THE WILD LIFE
Just Another Cute Animation
Release Date: September 09, 2016
Starring: Yuri Lowenthal, Sandy Fox, Jay
Jones, Marieve Herington,
Dennis O'Connor, Jeff
Doucette, Debi Tinsley, Laila
Berzins, B.J. Oakie, Joe
Ochman, Lex Lang, Joey Camen,
George Babbit, Kyle Hebert,
Audience: All ages
Runtime: 91 minutes
Distributor: Summit Entertainment/Lionsgate
Director: Vincent Kesteloot
Executive Producer: Olivier Courson, Eric Dillens
Producer: Ben Stassen, Caroline Van
Iseghem, Domonic Paris, Gina
Gallo, Mimi Maynard
Writer: Lee Christopher, Domonic
Paris, Graham Weldon
Address Comments To:Jon Feltheimer, Chairman/CEO, Lionsgate Films AKA Lions Gate Films (Summit Entertainment/Roadside Attractions/Codeblack Films)
2700 Colorado Ave.
Santa Monica, CA 90404
Phone: (310) 449-9200; Fax: (310) 255-3870
THE WILD LIFE begins with Robinson Crusoe being “rescued” from an island by some pirates leading to a flashback of Crusoe’s story. The flashback opens with Crusoe looking out of place on a ship full of experienced sailors. On a tiny island a group of friends face extreme boredom, especially the island’s parrot, Mac, who longs to explore the world beyond the island. A big storm brings Crusoe to the island along with his faithful dog Aynsley and two very mean cats, who make life difficult for everyone.
The struggle for survival on the island has its cute moments, its scatological jokes, and lots of chases and action. What’s missing from THE WILD LIFE, and many more movies in 2016, is originality.
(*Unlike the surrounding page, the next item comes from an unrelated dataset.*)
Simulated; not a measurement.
{"material": "amorphous In₆₀Sn₄₀ oxide", "nominal_atomic_percent": {"In": 22.22, "O": 62.96, "Sn": 14.81}, "how_its_cells_were_made": "The learned potential PET-MAD-S 1.6 cooled 6 melts of about 99 atoms (starting temperature 3400 to 4000 K) at 76 to 250 K/ps, with its pressure corrected to DFT's, to 45% of their starting temperature, and then to 300 K in a few ps. VASP, in r²SCAN+rVV10 without spin, then relaxed each glass's atoms and volume at 0 K. Springs kept the hot anions from pairing. So fast a quench leaves more disorder than a real glass has, and the composition may really crystallise or unmix.", "cell": "Number 3 of 6. One cell's values scatter about the glass's.", "atoms_in_the_cell": {"In": 22, "O": 61, "Sn": 14}, "structure": {"method": "A learned potential's quench, last relaxed in r²SCAN+rVV10 by our DFT code.", "cubic_cell_side_angstrom": 10.759, "positions_angstrom": {"In": [[2.33, 3.23, 3.3], [1.69, 7.72, 4.62], [1.5, 9.77, 8.6], [7.67, 10.49, 2.58], [7.22, 2.24, 10.56], [1.52, 2.72, 9.92], [9.59, 4.96, 9.7], [8.79, 2.53, 4.81], [4.32, 4.25, 0.63], [9.32, 7.42, 7.97], [5.46, 2.39, 3.14], [3.9, 4.55, 5.99], [7.46, 5.1, 1.89], [9.39, 5.74, 4.34], [0.65, 0.1, 3.19], [2.2, 1.64, 6.22], [3.92, 10.47, 3.82], [4.02, 0.49, 0.81], [9.02, 8.06, 1.03], [4.07, 9.19, 6.82], [1.08, 5.67, 1.57], [2.6, 6.26, 9.06]], "O": [[3.07, 5.09, 2.18], [8.55, 1.28, 1.12], [5.94, 3.06, 9.07], [10.72, 8.92, 7.43], [3.81, 2.69, 7.17], [4.77, 4.2, 4.03], [2.93, 4.28, 9.93], [0.25, 9.35, 4.57], [4.07, 7.88, 2.22], [3.03, 0.16, 7.59], [5.68, 5.98, 1.42], [8.5, 3.96, 3.25], [6.11, 3.33, 1.33], [7.24, 1.37, 3.86], [2.48, 5.43, 7.24], [0.45, 6.21, 5.19], [4.69, 1.4, 4.91], [8.07, 9.12, 7.34], [0.97, 9.55, 10.64], [5.41, 0.24, 2.35], [7.64, 5.75, 8.52], [0.78, 3.03, 7.85], [9.7, 4.09, 5.8], [1.2, 7.56, 2.54], [8.85, 3.45, 8.36], [2.0, 3.64, 5.34], [0.21, 0.79, 6.44], [5.51, 5.16, 7.17], [7.04, 8.69, 1.57], [5.81, 0.16, 7.54], [3.9, 9.24, 0.04], [3.43, 6.46, 4.87], [8.51, 6.93, 5.88], [8.24, 9.46, 4.48], [5.82, 0.56, 10.12], [9.36, 6.97, 10.11], [0.46, 4.13, 2.83], [6.4, 6.71, 3.95], [2.47, 10.26, 2.18], [8.51, 0.84, 6.24], [6.92, 2.84, 6.03], [2.18, 1.23, 4.13], [6.38, 8.37, 9.57], [8.52, 3.91, 0.46], [8.79, 9.6, 10.2], [3.18, 1.45, 9.96], [8.26, 1.1, 8.97], [9.8, 9.84, 1.96], [0.53, 1.6, 1.04], [5.63, 7.84, 6.84], [10.06, 1.66, 3.44], [9.15, 6.37, 2.29], [4.64, 6.46, 9.92], [2.85, 8.21, 8.21], [0.3, 4.14, 0.19], [2.92, 9.28, 5.13], [0.24, 0.89, 9.24], [5.69, 9.71, 5.1], [1.79, 6.9, 0.05], [10.69, 5.82, 8.12], [3.64, 2.41, 1.85]], "Sn": [[9.9, 2.94, 1.82], [6.45, 0.79, 5.69], [9.84, 1.77, 7.82], [7.04, 3.97, 7.63], [10.14, 0.12, 0.18], [2.28, 8.53, 1.12], [4.58, 1.51, 8.54], [7.25, 10.12, 8.97], [4.55, 6.17, 3.29], [5.39, 7.97, 0.63], [9.7, 9.88, 5.95], [0.72, 4.74, 6.59], [6.96, 8.08, 5.28], [5.9, 6.73, 8.42]]}}, "density": {"method": "The volume that VASP's r²SCAN+rVV10 gave after the learned potential's quench.", "known_error": "It was 4% from the measured density (root mean square) in 45 oxide glasses and dense films.", "g_per_cm3": 6.89}, "thermal_conductivity": {"method": "Calculated by the harmonic theory of Allen and Feldman, in r²SCAN+rVV10 without spin, by our plane-wave PAW DFT code. That relaxed the cell's atoms again at its volume, to 0.003 eV/Å, and found its force constants by perturbation theory, at 500 eV and Γ. They were interpolated to 4×4×4 wavevectors, with the long-ranged forces of the Born charges. A mode's diffusivity sums its couplings to the others by the heat flux, and we gave that sum's delta function a Gaussian's standard deviation of 1.1 meV, which is four spacings of the lower half of the modes. The modes have Bose–Einstein statistics, and the structure is frozen at every temperature. Anharmonicity, the long free paths of sound waves, any electrons' heat and a film's interfaces are left out.", "known_error": "It usually reads low, and it failed its check on films. For about 55 bulk oxide glasses at room temperature, it gave a median 0.8 of the measured value, and 0.65 to 1.1 for eight in ten. About a quarter of those were measured as diffusivities, which we multiplied by our own heat capacities. For 19 oxide and nitride films the median was 0.8 too, but that range was 0.5 to 1.6, and it predicted the changes between one laboratory's films no better than assuming none. In–Zn and In–Ga–Zn oxides read 0.45 to 0.75, and no oxide of Hf or Zr could be checked. Other temperatures are nearly unchecked, and the cold values can be much lower still, as Si₃N₄'s was at 100 K.", "at_300_k_w_per_m_k": 0.865, "along_x_y_and_z_at_300_k_w_per_m_k": [0.845, 0.909, 0.842], "by_temperature_w_per_m_k": {"100 K": 0.479, "150 K": 0.634, "200 K": 0.741, "250 K": 0.814, "300 K": 0.865, "400 K": 0.927, "500 K": 0.96, "600 K": 0.98}}, "dielectric_response": {"method": "Perturbation theory in r²SCAN+rVV10 by our DFT code, on a shifted 2×2×2 mesh, with the ions' part from the harmonic modes at Γ. One soft mode can dominate that part in a cell.", "known_error": "These weren't themselves checked against measurements. In 356 oxide cells both constants were a median 2% above those of a method in VASP, whose static constant erred by about 25% against measured oxides. That one was 1.6 to 1.8 times too high for five of nine films with much La or Zr, and only 0.4 to 0.6 of the four highest measured constants, those of Nb₂O₅, SrTa₂O₆, LaLuO₃ and a bismuth borate.", "electronic_dielectric_constant": 4.46, "static_dielectric_constant": 15.9, "mean_born_charges_e": {"In": 3.35, "O": -2.13, "Sn": 4.04}}, "notes_on_the_results": {"remarks": ["2 of the 6 melts showed Bragg peaks at first, and ended amorphous only when cooled again, faster."]}, "run_times": ["r²SCAN+rVV10 relaxation, perturbation theory with a field and Allen–Feldman sums in our DFT code (97 atoms): 689 s on 16 vCPUs (AMD EPYC)."]}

Mac is reminiscent of Blu, the macaw in RIO, and Robinson Crusoe comes across as similar to Hiccup in HOW TO TRAIN YOUR DRAGON.
TOY STORY, SHREK, RATATOUILLE, THE INCREDIBLES, and DESPICABLE ME each offered a new world with very fresh characters and stories. It’s hard to be wildly original, but if you’re a studio hoping to compete with Pixar, Disney, Illumination, and DreamWorks, you need a movie that stakes out new territory that hits a home run with a wide family audience.
THE WILD LIFE has quality animation, some positive moral messages about friendship and loyalty, and even a scene where Robinson Crusoe pauses to give thanks before a meal, but it needs a lot more “oomph” to challenge the top animation studios. The opportunity to reach huge family audiences exists for newcomers, but they must excite audiences with tremendous new stories and characters.
THE WILD LIFE has quality animation, some good messages about friendship and loyalty, and even a scene where Robinson Crusoe pauses to give thanks before a meal. The struggle for survival on the island has its cute moments, its scatological jokes, and lots of chases and action. What’s missing from this movie is originality. THE WILD LIFE isn’t as fresh, lively or exciting as it could have been. It may remind moviegoers too much of other, better animated movies, such as RIO and HOW TO TRAIN YOUR DRAGON.